A rise in the thermometer across much of the country last week may have been just the remedy for an ailing mortgage market. Mortgage applications increased 4.9 percent from the previous week, according to the Mortgage Bankers Association's seasonally adjusted weekly reading.
Mortgage refinance and purchase applications strengthened, despite the fact that interest rates have been stuck in place for weeks. The average contract interest rate for 30-year fixed-rate mortgages with conforming loan balances ($453,100 or less) remained unchanged at 4.66 percent, with points unchanged at 0.46 (including the origination fee) for 80 percent loan-to-value ratio loans.
"Rates were roughly flat compared to last week, as the downward pressure of geopolitical uncertainty offset the upward pressure of higher inflation and Fed minutes that signaled greater certainty of rate hikes this year," said Joel Kan, an MBA economist.
Applications to refinance a home loan, which are most rate-sensitive, increased 4 percent for the week but were still nearly 10 percent lower than a year ago, when interest rates were lower. Mortgage rates jumped to start this year and are expected to continue to rise. The pause in that increase may have more borrowers willing to jump in and get whatever savings they can.
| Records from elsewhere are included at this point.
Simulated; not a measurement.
{"series": "The slip by 1/3[-1 -1 2 3] on (1 1 -2 2) in hexagonal-diamond crystals", "what_changes": "the crystal", "about": "These values are gathered from the members' own records, and the series may have further members that aren't given here. A pair of members is compared in the methods that have both. The methods disagree on it if two put it in opposite orders, each by more than any stated margin, and it's otherwise too close to tell if one is within that margin. Signs are counted likewise. A percentage is null where the mean size is within the margin. Agreement between methods doesn't show that they're right.", "quantities": [{"quantity": "the highest energy on the straight path, in mJ/m²", "methods_and_checks": ["r²SCAN relaxed a member in the DFT code, with plane waves and PAW, and any other functional is a single point on that structure, scaled to its own volume but for HSE06 and TASK. The energy of slip hasn't been checked against measurements."], "members": [{"member": "Si", "note": "In HSE06 the DFT code warned of gap_may_close. That is a numerical caution on a cell with little or no gap, and not a finding.", "r2SCAN": 2506.0, "HSE06": 2597.0, "PBEsol": 2295.0, "LDA": 2344.0}, {"member": "Ge", "note": "In HSE06 the DFT code warned of gap_may_close. That is a numerical caution on a cell with little or no gap, and not a finding.", "r2SCAN": 1958.0, "HSE06": 2029.0, "PBEsol": 1743.0, "LDA": 1827.0}], "agreement": {"margin": 5.0, "all methods": {"on_each_member's_sign": {"agree": 2, "disagree": 0}, "on_each_pair's_order": {"agree": 1, "disagree": 0}}, "HSE06 against r2SCAN": {"on_each_member's_sign": {"agree": 2, "disagree": 0}, "on_each_pair's_order": {"agree": 1, "disagree": 0}, "mean_difference": 81.0, "mean_absolute_difference_as_percent_of_the_mean_size": 3.6, "mean_absolute_difference_in_changes_between_members_as_percent_of_their_mean_size": 3.6}, "PBEsol against r2SCAN": {"on_each_member's_sign": {"agree": 2, "disagree": 0}, "on_each_pair's_order": {"agree": 1, "disagree": 0}, "mean_difference": -213.0, "mean_absolute_difference_as_percent_of_the_mean_size": 9.5, "mean_absolute_difference_in_changes_between_members_as_percent_of_their_mean_size": 0.7}, "LDA against r2SCAN": {"on_each_member's_sign": {"agree": 2, "disagree": 0}, "on_each_pair's_order": {"agree": 1, "disagree": 0}, "mean_difference": -146.0, "mean_absolute_difference_as_percent_of_the_mean_size": 6.6, "mean_absolute_difference_in_changes_between_members_as_percent_of_their_mean_size": 5.7}}}]}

rivals. Lattices are in the first one's axes. Two cells' levels are lined up by the mean electrostatic potential at their O atoms. There is no vibrational, surface or interface energy.", "known_errors": ["The checks against measurements give mean differences, for r²SCAN+rVV10 unless another method is named. Our marks were set beforehand. A value's is in brackets, and changes between compositions or stresses have to be within 50% of their size, with 80% going the right way.", "The polar phase's lattice constants, against measured ones of HfO2 with Ce, Y or Zr and of ZrO2: 0.6% off on 16 values (mark 1%). This met our marks.", "The HSE06 gap, against a film of Hf0.5Zr0.5O2: 6% too high on 1 value (mark 10%). This met our marks.", "The tetragonal phase's energy over the monoclinic's at 0 K, against the heats of that change in hot HfO2 and ZrO2: 28% too high on 2 values (mark 30%); the change is 98% off. This missed our marks.", "Whether the dopants with which one lab found a high remanent polarisation (Y, La, Sr, Ba, Nd, Sm and Er) favour polar over monoclinic HfO2, at 6.25%, more than those with a low one (Al, Ga, In, Mg, Co and Ni): 42 of 42 pairs go the right way. This met our marks. The order within either group wasn't tested.", "Which way HfO2's phases move with more Y, Sr, Ba, Mg or Ce, against experiment: 5 of 6 go the right way. This met our marks. The wrong one is Mg's.", "Other dopants weren't checked, nor the effects of vacancies or strain.", "VASP's r²SCAN+rVV10 differs by 6% on 23 energies (of 36 meV per formula unit on average).", "In undoped crystals, on 33 energies (of 47 meV per formula unit on average), the differences from the RPA are 6% for r²SCAN+rVV10, 33% for r²SCAN, 13% for PBEsol, 35% for LDA and 50% for HSE06.", "A doped cell's stress-free phases are searched twice, the second time harder. In 49 random cases, whole runs with one of those searches each ended over 2 meV per formula unit apart in 21 of 218 phases, and their energies between phases differed by 5.4% on average, and 40 meV per formula unit at most (and 6 more had a value in only one of the two runs). So a lower form may remain.", "Another quasi-random arrangement of the dopants changed 84 energies between phases by 24% on average, and 28 meV per formula unit at most."], "doubts": ["Some of these results are doubtful; see the notes after them."], "energy_over_the_polar_phase_meV_per_formula_unit": {"monoclinic (P2₁/c)": {"r²SCAN+rVV10": -30.8, "r²SCAN": -43.8, "PBEsol": -46.5, "LDA": -37.2, "HSE06": -50.8, "methods_agree_on_the_sign": "yes"}, "antipolar orthorhombic (Pbca)": {"r²SCAN+rVV10": -1.9, "r²SCAN": 5.4, "PBEsol": 0.6, "LDA": -2.2, "HSE06": 9.8, "methods_agree_on_the_sign": "no"}, "tetragonal (P4₂/nmc)": {"r²SCAN+rVV10": 25.4, "r²SCAN": 24.3, "PBEsol": 25.7, "LDA": 23.9, "HSE06": 21.0, "methods_agree_on_the_sign": "yes"}, "non-polar orthorhombic (Pbcn)": {"r²SCAN+rVV10": 72.1, "r²SCAN": 36.5, "PBEsol": 67.7, "HSE06": 8.1, "methods_agree_on_the_sign": "yes among these, but there is no value in LDA"}, "best-oriented polar": {"r²SCAN+rVV10": 0.0, "r²SCAN": 0.0, "PBEsol": 0.0, "LDA": 0.0, "HSE06": 0.0, "methods_agree_on_the_sign": "too close to tell"}}, "lowest_of_these": {"r²SCAN+rVV10": "monoclinic", "r²SCAN": "monoclinic", "PBEsol": "monoclinic", "LDA": "monoclinic", "HSE06": "monoclinic"}, "changes": {"from": "HfO2 with Al on 6.25% of the cation sites and compensating vacancies on 1.56% of the O sites, stress-free", "the monoclinic (P2₁/c) phase's energy over that of the polar phase in the film's named orientation, in meV per formula unit": {"r²SCAN+rVV10": 11.3, "r²SCAN": 15.2, "PBEsol": 11.0, "LDA": 8.8, "HSE06": 17.2, "methods_agree_on_the_sign": "yes"}, "the antipolar orthorhombic (Pbca) phase's energy over that of the polar phase in the film's named orientation, in meV per 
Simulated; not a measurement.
{"material": "amorphous Ge₀.₆Ga₀.₄O₁.₈ on 4H-SiC", "family": "amorphous insulators on GaN and silicon carbide", "design": {"channel": "4H-SiC", "host": "Ge", "guest": "Ga", "share": 0.4, "nitrogen": 0}, "what": "one periodic stack of amorphous Ge₀.₆Ga₀.₄O₁.₈ and 4H-SiC(0001), with two interfaces", "formula": "Ga16C120Ge24H24O84Si120", "method": "Quenched from the melt with the learned potential PET-MAD, and partly relaxed in r²SCAN with the channel's inner planes held. The barriers use this stack's line-up, HSE06 edges for the channel, and dielectric-dependent PBE0 edges for the vibrating glass. The channel is two mirrored halves, whose backs are capped with hydrogen and face each other across a gap.", "check_against_measurements": {"summary": "Barriers for holes were compared with 18 photoemission values from three groups, mostly of simple oxides on GaN. A change of insulator within one group's values was 0.63 eV off, against 1.03 eV for predicting no change, but among the metal oxides alone it was hardly better than predicting no change. Barriers for electrons failed the same check (1.6 eV off, no better than no change), and oxynitrides, the interface's own dipole and the other properties are unchecked.", "properties": {"barrier for holes": {"bar": "missed, with an error in a change of 0.63 eV, where 0.5 was allowed and predicting no change gives 1.03", "least_change_taken_as_resolved": "0.65 eV"}}, "failed": {"barrier for electrons": "an error in a change of 1.63 eV, against a bar of 0.50 and 1.60 for predicting no change"}}, "known_limit": "Against 12 measured cases on GaN and SiC, ten of this method's conduction edges were within about 0.8 eV, as often high as low. MgO's was about 3 eV too low, and that of an oxide of Al and Ti 1.5 eV too high. So a change in the barrier for electrons between insulators was no better than predicting none.", "caveats": ["By our own rule, a cell is partly crystallised if its cations' strongest Bragg peak is over half a perfect crystal's. Glassy ones have 0.15 to 0.4 of it, 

5.92, 15.58], [4.44, 7.4, 15.58], [4.44, 7.4, 17.67], [5.92, 5.92, 17.67], [2.96, 5.92, 19.78], [4.44, 7.4, 19.77], [4.43, 7.4, 21.87], [2.95, 5.92, 21.88], [2.95, 5.92, 24.0], [4.42, 7.41, 23.98], [2.96, 8.88, 7.21], [4.44, 10.36, 7.19], [4.44, 10.36, 9.29], [2.96, 8.88, 9.31], [5.92, 11.84, 11.39], [4.44, 10.36, 11.41], [4.44, 10.36, 13.49], [2.96, 11.84, 13.49], [2.96, 8.88, 15.58], [4.44, 10.36, 15.58], [4.44, 10.36, 17.67], [5.92, 8.88, 17.67], [2.96, 8.88, 19.77], [4.44, 10.36, 19.77], [4.44, 10.36, 21.87], [2.96, 8.88, 21.86], [2.95, 8.88, 23.93], [4.45, 10.36, 24.01], [2.96, 11.84, 7.21], [4.44, 13.32, 7.19], [4.44, 13.32, 9.29], [2.96, 11.84, 9.31], [5.92, 14.8, 11.39], [4.44, 13.32, 11.41], [4.44, 13.32, 13.49], [2.96, 14.8, 13.49], [2.96, 11.84, 15.58], [4.44, 13.32, 15.58], [4.44, 13.32, 17.67], [5.92, 11.84, 17.67], [2.96, 11.84, 19.77], [4.44, 13.32, 19.77], [4.44, 13.32, 21.88], [2.97, 11.84, 21.88], [2.97, 11.84, 23.98], [4.46, 13.31, 23.98], [4.77, 13.65, 46.64], [2.22, 13.28, 46.27], [5.17, 13.29, 44.07], [1.81, 13.66, 43.72], [3.94, 14.37, 41.05], [0.58, 14.75, 40.7], [3.53, 14.75, 38.46], [0.98, 14.37, 38.1], [4.77, 13.68, 35.46], [2.22, 13.3, 35.11], [5.17, 13.3, 32.87], [1.81, 13.68, 32.51], [3.93, 14.34, 29.84], [0.57, 14.69, 29.51], [3.48, 14.69, 27.22], [0.92, 14.3, 26.92], [1.22, 1.82, 46.64], [4.58, 1.44, 46.27], [1.62, 1.46, 44.07], [4.17, 1.82, 43.72], [0.39, 2.53, 41.05], [2.94, 2.91, 40.7], [-0.02, 2.91, 38.46], [3.35, 2.53, 38.1], [1.22, 1.84, 35.46], [4.58, 1.47, 35.11], [1.62, 1.47, 32.87], [4.18, 1.84, 32.51], [0.45, 2.48, 29.84], [3.02, 2.83, 29.49], [0.06, 2.85, 27.23], [3.41, 2.47, 26.91], [0.04, 7.74, 46.64], [3.4, 7.36, 46.27], [0.44, 7.37, 44.07], [2.99, 7.74, 43.72], [5.12, 8.45, 41.05], [1.76, 8.83, 40.7], [4.71, 8.83, 38.46], [2.16, 8.45, 38.1], [0.03, 7.76, 35.46], [3.4, 7.38, 35.11], [0.44, 7.39, 32.87], [2.99, 7.76, 32.51], [5.26, 8.38, 29.89], [1.89, 8.77, 29.56], [4.89, 8.76, 27.32], [2.3, 8.38, 27.0], [3.59, 4.78, 46.64], [1.03, 4.4, 46.27], [3.99, 4.41, 44.07], [0.62, 4.78, 43.72], [2.76, 5.49, 41.05], [5.31, 5.87, 40.7], [2.35, 5.87, 38.46], [5.71, 5.49, 38.1], [3.58, 4.8, 35.46], [1.03, 4.43, 35.11], [3.99, 4.43, 32.87], [0.63, 4.8, 32.51], [2.9, 5.42, 29.86], [5.47, 5.78, 29.52], [2.53, 5.8, 27.27], [5.86, 5.43, 26.96], [2.4, 10.7, 46.64], [5.77, 10.32, 46.27], [2.8, 10.33, 44.07], [5.36, 10.7, 43.72], [1.57, 11.41, 41.05], [4.13, 11.79, 40.7], [1.16, 11.79, 38.46], [4.53, 11.41, 38.1], [2.4, 10.72, 35.46], [5.77, 10.34, 35.11], [2.81, 10.34, 32.87], [5.36, 10.72, 32.51], [1.59, 11.37, 29.87], [4.13, 11.75, 29.57], [1.13, 11.74, 27.28], [4.49, 11.31, 26.99]], "largest_force_eV_per_A": 0.02}, "run_times": ["structure search with the learned potential PET-MAD and D3 (260 atoms): 339 s on 16 vCPUs (AMD EPYC).", "r²SCAN+rVV10 potentials and edges of a bulk crystal in our DFT code, 2 runs (2 to 8 atoms): 6 to 8 s each on 16 vCPUs (Intel Xeon).", "HSE06 band edges of a bulk crystal in our DFT code, 2 runs (2 to 8 atoms): 4 to 20 s each on 16 vCPUs (AMD EPYC, Intel Xeon).", "r²SCAN+rVV10 relaxation of a slab in our DFT code, 3 runs (80 to 260 atoms): 145 to 3,437 s each on 16 vCPUs (AMD EPYC, Intel Xeon).", "r²SCAN+rVV10 single point of a slab in our DFT code, 3 runs (80 to 260 atoms): 69 to 684 s each on 16 vCPUs (Intel Xeon)."]}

"Bonds [which mortgage rates loosely follow] haven't exhibited much inspiration for more than a month," wrote Matthew Graham, chief operating officer at Mortgage News Daily. "Although rates have descended modestly since late February, it's just as fair to label that movement as "flat" in the context of typical rate movement. For example, most borrowers would still be quoted the same "note rate," with the only difference being slight changes in upfront fees/points."
Mortgage applications to purchase a home jumped 6 percent for the week and were 10 percent higher than a year ago. That is the strongest reading since January, signaling that the spring market may finally be hitting its stride. Buyers have been sidelined by incredibly short supply and by high prices.
Single-family home construction is recovering at a weak pace, as builders continue to face high costs for land, labor and materials. They are also having trouble finding buildable, desirable land near metropolitan areas, where so many young buyers want to be. The latest read on housing starts showed multifamily construction outpacing single-family, suggesting more confidence in renter demand than buyer demand.
"As single family starts lag, for-sale inventory remains limited. Realtor.com March data shows inventory is 8 percent lower and prices are 8 percent higher than last year," said Danielle Hale, chief economist at Realtor.com.
If mortgage interest rates re-accelerate, fewer buyers will be able to compete in today's market, especially since there is less supply of lower-priced homes. Demand is strong, but as costs rise and buyers are forced to look at cheaper homes, their choices diminish.